Our first scheme is exactly that, the reinstatement of a lost Georgian ceiling for the seventeenth century double cube Great Dining Room at Great Fulford, near Exeter. The creation of this perfectly proportioned room within the Tudor walls entailed cutting through tie beams and retaining walls, with the result that the ceiling collapsed in the nineteenth century. The room was then abandoned until the mid twentieth century, when a temporary ceiling of workaday acoustic tiles was installed to make the room habitable. That in turn has now been replaced by a plaster ceiling to an approximation of the original design: without documentary evidence, imaginative interpretation was needed. This has been amply shown by Geoffrey Preston, who has rejected timid inoffensiveness in favour of creating something vigorous and of lasting interest. In his skilled hands, it works beautifully, at a stroke allowing a fine room to recover its sense of hierarchy, proportion and meaning – all reinforced by the parallel reinstatement of the 1700 picture hang and the ex-situ restoration of the Ashburnham marble fireplace. It is a powerful statement of confidence in the future of the house, which is now firmly on an upward trajectory.
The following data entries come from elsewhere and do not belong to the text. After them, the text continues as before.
Estimates from a network trained on simulations for materials that may not exist (not simulated directly).

Formula, Space group, Method, Electronic permittivity
CsLaSmBP4O15, Cc, ML-r²SCAN, 2.76
Ba2As2Te2O11, P21/m, ML-HSE, 3.31
CaCd3Te2S2, Pmn21, ML-r2SCAN and r2SCAN+rVV10, 5.62
TlAuCl3, I4/mmm, ML-HSE, 7.23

Secondly we have the triumphant reinstatement of the Benjamin Dean Wyatt interiors at the Theatre Royal Drury Lane, opened in 1662 but substantially Regency as we see it today. The civilised, tasteful opulence of Wyatt’s decorative scheme had been more or less wholly lost beneath successive redecorations and alterations, so that the interiors had lost their coherence and become a riot of the usual monotonous red plush. Under Lord Lloyd Webber’s direction that has all been spectacularly reversed: the front of house spaces now form a superbly uplifting and legible sequence, redolent of Regency refinement. The Grand Saloon has been transformed from a cloying and clogged space, truncated at one end and dimmed by a blocked-in window, to an ethereal wonder where the architectural elements read properly. The King’s and Prince’s Staircases have recovered their splendour and the Rotunda, newly enriched with a copy of Canova’s Three Graces, is breathtaking under its coved dome. After years of nicotine-stained and gin-soaked dowdiness, the Theatre Royal has recovered its status as one of the finest public interiors in London.
The awards will be presented by The Marquess of Salisbury on the evening on 29 October 2013.